#### Your objective:
According to the thin client system text, which component obtains the decoded image that the second display controller 33f causes the display unit 32 to display?

#### Page extract:
★ ★ ★

The second display controller 33f is a processor that causes the display unit 32 to display a decoded image of each segment of a video conversion region based on the attribute information on the video conversion region received by the second image receiver 33d, the decoded image being obtained by the decoder 33e. As an example, the second display controller 33f displays decoded images of a video conversion region at a region on the screen of the display unit 32 which corresponds to the position and size of the video conversion region indicated by the attribute information on the video conversion region.

The processors in the client-side remote screen controller 33 may be implemented as follows. For example, to implement a certain one of the processors, a central processor such as a CPU loads a process for achieving the same function as the certain processor into the memory, and executes the process. These processors do not have to be implemented by a central processor, but may be implemented by an MPU, instead. In addition, the above-described processors may be implemented by hard wired logic.

<Processing Procedures> Next, the procedures of processing performed by the thin client system 1 according to the present embodiment are described. Herein, descriptions are given of (1) segmentation processing, (2) first transmission control processing, and (3) second transmission control processing, which are performed by the server device 10.

<(1) Segmentation Processing> FIGS. 9 and 10 are a flowchart of the segmentation processing according to Embodiment 1. In one example, this processing is repeated every time the period for updating desktop screen, for example, every 30 fps, elapses.

★ ★ ★

#### Entries shown:
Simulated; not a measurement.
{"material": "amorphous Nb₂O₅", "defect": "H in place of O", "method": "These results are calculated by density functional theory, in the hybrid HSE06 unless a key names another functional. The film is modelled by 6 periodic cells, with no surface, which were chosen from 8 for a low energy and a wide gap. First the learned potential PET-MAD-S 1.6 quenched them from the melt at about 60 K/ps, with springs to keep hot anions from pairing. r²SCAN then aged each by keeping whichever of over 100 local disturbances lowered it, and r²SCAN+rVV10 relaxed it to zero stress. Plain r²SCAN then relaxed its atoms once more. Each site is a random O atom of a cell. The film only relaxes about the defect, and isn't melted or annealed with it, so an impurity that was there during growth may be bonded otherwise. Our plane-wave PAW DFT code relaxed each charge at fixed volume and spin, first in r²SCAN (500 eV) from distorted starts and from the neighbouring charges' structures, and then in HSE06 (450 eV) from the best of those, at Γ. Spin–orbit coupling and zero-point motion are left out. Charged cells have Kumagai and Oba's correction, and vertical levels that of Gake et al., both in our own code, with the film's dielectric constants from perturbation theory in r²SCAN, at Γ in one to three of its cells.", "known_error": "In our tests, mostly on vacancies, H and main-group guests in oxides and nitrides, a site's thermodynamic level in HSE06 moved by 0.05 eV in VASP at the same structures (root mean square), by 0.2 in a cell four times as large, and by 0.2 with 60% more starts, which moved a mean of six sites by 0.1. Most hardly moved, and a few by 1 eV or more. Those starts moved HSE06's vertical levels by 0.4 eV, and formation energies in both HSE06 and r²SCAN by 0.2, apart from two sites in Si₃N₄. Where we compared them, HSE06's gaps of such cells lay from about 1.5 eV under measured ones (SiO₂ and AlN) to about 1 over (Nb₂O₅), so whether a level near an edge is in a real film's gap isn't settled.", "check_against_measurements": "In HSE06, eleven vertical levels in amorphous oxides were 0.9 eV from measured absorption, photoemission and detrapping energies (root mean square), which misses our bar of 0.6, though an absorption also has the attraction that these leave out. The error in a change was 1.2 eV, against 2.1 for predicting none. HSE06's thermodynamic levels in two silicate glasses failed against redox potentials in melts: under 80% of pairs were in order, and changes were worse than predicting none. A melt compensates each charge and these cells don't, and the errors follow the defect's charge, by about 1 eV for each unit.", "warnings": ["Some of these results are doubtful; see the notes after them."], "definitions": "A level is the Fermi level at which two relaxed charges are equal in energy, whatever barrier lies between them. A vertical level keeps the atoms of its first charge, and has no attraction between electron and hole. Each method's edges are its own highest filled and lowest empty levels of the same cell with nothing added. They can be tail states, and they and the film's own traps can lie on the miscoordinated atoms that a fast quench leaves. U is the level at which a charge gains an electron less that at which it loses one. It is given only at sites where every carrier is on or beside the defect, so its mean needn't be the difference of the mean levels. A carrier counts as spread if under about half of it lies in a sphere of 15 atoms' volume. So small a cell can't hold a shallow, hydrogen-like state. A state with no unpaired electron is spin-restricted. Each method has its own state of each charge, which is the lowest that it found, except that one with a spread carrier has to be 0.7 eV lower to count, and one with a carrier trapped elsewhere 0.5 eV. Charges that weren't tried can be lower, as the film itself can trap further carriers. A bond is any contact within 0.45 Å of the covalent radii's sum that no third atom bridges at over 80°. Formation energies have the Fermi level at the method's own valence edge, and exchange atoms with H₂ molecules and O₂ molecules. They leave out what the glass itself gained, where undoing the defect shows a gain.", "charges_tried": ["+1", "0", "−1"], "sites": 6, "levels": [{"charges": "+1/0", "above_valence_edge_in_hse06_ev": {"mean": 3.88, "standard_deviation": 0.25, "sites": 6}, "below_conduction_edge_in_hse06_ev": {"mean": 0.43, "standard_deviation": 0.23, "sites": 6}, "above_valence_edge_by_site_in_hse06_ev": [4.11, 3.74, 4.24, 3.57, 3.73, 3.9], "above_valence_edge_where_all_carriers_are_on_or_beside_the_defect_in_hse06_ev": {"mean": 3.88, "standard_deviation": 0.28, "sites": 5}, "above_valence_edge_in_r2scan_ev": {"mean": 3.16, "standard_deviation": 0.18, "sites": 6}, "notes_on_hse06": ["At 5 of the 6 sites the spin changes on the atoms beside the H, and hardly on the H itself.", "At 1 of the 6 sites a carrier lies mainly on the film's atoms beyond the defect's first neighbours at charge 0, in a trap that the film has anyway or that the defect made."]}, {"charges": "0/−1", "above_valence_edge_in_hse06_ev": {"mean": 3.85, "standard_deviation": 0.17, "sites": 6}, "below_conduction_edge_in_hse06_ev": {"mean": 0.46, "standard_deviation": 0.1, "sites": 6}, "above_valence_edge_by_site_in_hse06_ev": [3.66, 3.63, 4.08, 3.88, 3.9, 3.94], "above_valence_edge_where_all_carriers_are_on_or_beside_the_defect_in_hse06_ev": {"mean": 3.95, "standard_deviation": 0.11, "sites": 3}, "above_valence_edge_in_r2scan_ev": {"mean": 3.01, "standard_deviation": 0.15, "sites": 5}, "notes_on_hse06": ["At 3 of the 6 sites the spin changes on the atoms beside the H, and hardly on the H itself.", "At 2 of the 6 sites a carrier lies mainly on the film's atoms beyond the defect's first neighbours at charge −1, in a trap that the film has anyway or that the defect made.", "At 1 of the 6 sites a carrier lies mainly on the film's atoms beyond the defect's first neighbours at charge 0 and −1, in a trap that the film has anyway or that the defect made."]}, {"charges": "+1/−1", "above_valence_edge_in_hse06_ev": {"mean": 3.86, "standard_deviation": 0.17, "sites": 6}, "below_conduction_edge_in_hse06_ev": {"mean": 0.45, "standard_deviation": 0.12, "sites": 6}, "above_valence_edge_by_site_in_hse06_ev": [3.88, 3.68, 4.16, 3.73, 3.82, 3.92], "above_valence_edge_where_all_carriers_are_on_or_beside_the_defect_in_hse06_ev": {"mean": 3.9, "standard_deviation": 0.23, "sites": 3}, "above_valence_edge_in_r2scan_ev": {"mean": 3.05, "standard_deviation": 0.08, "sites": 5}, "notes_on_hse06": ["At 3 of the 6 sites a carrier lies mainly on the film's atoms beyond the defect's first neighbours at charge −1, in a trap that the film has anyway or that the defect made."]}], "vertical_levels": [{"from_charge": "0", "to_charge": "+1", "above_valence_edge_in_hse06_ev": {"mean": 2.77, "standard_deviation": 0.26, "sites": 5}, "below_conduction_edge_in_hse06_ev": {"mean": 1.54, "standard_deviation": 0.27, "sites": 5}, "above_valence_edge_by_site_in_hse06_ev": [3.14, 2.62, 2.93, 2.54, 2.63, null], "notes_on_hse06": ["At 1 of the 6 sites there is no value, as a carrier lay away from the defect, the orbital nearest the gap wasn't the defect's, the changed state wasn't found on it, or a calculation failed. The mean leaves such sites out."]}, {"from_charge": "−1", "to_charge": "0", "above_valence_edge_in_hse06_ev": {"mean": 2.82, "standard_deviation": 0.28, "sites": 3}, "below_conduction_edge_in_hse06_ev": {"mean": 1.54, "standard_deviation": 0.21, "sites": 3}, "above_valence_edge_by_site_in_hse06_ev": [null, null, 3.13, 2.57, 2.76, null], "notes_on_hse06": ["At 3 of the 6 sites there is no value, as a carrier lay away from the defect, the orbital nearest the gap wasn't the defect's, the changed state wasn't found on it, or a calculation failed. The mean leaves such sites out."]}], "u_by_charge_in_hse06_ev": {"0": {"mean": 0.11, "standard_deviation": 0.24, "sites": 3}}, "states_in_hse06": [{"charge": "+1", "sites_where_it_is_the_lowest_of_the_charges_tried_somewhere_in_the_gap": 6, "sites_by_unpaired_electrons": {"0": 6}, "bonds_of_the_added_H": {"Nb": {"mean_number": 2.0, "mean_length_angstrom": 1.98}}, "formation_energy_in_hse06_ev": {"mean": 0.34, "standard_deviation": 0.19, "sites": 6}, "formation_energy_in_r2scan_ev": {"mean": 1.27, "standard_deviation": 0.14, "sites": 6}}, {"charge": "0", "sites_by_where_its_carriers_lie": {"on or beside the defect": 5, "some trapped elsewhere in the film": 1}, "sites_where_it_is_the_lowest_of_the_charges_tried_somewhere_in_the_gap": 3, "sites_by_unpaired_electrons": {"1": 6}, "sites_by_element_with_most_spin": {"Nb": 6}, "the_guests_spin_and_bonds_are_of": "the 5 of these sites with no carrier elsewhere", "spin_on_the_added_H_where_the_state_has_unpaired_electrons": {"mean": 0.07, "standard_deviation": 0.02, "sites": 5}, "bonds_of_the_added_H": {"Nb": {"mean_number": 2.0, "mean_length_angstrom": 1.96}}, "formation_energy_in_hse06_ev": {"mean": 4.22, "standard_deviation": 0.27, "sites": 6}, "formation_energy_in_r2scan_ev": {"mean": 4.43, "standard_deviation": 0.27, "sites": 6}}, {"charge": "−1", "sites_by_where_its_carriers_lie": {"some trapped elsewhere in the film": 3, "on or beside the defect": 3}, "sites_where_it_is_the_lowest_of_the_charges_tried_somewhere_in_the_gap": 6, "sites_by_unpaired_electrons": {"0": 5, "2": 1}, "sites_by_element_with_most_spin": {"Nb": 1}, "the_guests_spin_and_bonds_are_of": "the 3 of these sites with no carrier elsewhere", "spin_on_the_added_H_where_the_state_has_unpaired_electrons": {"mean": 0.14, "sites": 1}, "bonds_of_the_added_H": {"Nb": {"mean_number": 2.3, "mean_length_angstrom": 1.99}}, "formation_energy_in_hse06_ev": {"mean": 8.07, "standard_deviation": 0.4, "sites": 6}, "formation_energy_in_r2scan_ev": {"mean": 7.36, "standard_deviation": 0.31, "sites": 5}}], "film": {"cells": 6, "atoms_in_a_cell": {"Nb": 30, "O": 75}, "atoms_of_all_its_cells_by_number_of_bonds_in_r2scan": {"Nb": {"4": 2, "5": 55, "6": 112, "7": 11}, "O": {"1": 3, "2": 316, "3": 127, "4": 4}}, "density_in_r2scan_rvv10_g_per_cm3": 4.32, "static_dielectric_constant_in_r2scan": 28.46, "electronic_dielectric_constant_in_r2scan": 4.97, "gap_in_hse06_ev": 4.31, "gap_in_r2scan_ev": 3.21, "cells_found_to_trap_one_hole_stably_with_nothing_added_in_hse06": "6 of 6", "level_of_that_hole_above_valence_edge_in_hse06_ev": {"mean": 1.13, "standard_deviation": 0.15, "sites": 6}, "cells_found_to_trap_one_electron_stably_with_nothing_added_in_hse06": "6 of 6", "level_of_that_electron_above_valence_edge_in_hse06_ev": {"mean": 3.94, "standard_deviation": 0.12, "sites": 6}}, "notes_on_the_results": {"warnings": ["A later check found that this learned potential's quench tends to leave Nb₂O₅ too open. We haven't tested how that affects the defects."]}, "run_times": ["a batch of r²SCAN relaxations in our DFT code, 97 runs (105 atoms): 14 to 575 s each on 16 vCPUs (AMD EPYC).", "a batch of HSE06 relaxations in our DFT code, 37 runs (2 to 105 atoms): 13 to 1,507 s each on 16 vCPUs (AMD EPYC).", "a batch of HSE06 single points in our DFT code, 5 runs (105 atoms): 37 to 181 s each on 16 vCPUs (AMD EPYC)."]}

★ ★ ★

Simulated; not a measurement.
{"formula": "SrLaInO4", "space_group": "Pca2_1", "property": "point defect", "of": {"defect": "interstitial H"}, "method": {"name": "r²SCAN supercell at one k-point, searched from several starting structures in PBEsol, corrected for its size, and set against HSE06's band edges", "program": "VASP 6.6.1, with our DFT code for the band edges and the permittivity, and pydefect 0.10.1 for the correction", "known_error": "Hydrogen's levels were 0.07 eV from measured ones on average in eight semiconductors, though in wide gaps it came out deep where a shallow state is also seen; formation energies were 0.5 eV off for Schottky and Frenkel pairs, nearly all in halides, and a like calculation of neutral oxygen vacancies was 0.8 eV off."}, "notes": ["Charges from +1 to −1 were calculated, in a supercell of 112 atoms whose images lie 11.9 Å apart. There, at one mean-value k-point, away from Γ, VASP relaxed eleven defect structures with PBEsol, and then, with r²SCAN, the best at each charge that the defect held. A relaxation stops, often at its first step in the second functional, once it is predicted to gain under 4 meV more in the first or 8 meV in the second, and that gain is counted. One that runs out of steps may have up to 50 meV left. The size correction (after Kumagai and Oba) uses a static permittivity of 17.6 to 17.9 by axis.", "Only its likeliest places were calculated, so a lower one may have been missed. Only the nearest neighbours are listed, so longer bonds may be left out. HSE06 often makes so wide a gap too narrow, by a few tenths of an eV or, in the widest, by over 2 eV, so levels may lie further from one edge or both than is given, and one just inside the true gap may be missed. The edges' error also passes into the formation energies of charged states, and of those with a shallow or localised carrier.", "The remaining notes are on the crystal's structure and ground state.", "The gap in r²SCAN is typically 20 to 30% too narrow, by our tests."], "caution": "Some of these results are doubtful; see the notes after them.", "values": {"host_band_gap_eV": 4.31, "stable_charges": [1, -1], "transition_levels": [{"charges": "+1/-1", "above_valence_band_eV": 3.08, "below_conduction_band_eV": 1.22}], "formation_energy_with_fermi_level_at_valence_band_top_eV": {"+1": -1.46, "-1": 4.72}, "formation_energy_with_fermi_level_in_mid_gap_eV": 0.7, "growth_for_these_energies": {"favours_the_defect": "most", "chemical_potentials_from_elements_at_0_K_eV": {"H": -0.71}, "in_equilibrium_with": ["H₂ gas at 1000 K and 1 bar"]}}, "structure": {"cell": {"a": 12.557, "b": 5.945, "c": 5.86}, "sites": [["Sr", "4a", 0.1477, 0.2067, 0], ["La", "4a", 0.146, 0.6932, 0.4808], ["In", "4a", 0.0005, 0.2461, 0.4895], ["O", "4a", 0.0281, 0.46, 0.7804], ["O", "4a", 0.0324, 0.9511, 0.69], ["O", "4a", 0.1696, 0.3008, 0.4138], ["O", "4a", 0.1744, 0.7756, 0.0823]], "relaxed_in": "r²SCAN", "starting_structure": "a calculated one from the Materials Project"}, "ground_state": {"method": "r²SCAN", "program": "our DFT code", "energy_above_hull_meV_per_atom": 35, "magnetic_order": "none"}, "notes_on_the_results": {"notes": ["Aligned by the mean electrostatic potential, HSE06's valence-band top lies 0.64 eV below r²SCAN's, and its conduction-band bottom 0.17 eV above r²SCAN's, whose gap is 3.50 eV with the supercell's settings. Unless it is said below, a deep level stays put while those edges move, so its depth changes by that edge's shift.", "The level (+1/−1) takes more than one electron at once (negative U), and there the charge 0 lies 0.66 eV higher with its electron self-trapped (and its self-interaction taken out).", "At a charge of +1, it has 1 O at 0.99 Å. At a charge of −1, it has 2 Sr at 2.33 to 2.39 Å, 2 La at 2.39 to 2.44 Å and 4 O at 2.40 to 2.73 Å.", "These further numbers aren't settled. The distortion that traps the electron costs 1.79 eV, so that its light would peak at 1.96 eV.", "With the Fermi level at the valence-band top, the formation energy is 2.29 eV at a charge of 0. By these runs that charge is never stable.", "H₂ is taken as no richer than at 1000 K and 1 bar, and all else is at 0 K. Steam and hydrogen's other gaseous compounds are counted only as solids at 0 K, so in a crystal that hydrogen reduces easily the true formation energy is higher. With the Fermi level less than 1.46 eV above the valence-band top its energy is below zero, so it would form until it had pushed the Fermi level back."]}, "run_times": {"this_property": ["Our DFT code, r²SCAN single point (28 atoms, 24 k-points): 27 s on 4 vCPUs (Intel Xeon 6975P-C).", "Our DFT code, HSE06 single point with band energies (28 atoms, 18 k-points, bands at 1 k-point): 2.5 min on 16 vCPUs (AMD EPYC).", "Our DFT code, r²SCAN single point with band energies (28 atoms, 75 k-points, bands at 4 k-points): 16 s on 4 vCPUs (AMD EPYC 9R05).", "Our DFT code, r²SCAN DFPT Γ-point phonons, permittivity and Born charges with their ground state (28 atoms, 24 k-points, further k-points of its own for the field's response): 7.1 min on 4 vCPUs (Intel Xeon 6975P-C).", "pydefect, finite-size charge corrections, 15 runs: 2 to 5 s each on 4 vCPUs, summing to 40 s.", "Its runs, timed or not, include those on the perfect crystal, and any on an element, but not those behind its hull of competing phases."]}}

★ ★ ★

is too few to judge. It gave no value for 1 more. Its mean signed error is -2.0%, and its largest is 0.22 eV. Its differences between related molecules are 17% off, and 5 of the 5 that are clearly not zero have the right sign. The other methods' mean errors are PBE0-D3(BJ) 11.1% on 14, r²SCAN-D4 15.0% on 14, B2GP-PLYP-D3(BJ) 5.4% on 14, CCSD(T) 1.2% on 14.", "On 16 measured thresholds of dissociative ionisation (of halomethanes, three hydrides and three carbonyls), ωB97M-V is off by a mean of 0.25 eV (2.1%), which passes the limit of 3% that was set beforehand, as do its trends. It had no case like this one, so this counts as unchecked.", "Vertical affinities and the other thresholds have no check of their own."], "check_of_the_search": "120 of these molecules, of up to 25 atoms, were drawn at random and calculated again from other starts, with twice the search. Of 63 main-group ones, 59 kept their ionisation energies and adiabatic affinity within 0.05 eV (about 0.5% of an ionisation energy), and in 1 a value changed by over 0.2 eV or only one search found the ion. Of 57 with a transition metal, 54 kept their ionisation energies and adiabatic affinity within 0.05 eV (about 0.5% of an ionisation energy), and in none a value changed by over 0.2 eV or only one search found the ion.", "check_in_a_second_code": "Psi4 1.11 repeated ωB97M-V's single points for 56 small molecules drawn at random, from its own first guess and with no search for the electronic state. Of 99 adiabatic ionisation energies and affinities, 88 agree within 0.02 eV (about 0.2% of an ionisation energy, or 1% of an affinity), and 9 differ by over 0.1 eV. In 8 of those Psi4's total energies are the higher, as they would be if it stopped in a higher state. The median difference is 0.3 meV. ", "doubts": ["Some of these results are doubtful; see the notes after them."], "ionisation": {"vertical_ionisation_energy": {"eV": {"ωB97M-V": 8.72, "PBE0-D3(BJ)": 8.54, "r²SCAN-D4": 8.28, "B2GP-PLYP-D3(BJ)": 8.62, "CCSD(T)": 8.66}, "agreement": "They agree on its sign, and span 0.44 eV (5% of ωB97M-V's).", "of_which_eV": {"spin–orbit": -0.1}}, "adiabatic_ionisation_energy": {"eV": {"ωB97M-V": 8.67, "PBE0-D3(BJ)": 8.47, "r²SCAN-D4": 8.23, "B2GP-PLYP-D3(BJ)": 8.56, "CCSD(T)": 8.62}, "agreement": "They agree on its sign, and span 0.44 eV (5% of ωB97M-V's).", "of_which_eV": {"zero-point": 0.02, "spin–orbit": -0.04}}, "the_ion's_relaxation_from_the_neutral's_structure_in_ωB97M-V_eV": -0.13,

★ ★ ★

#### Expected output:
The decoder 33e.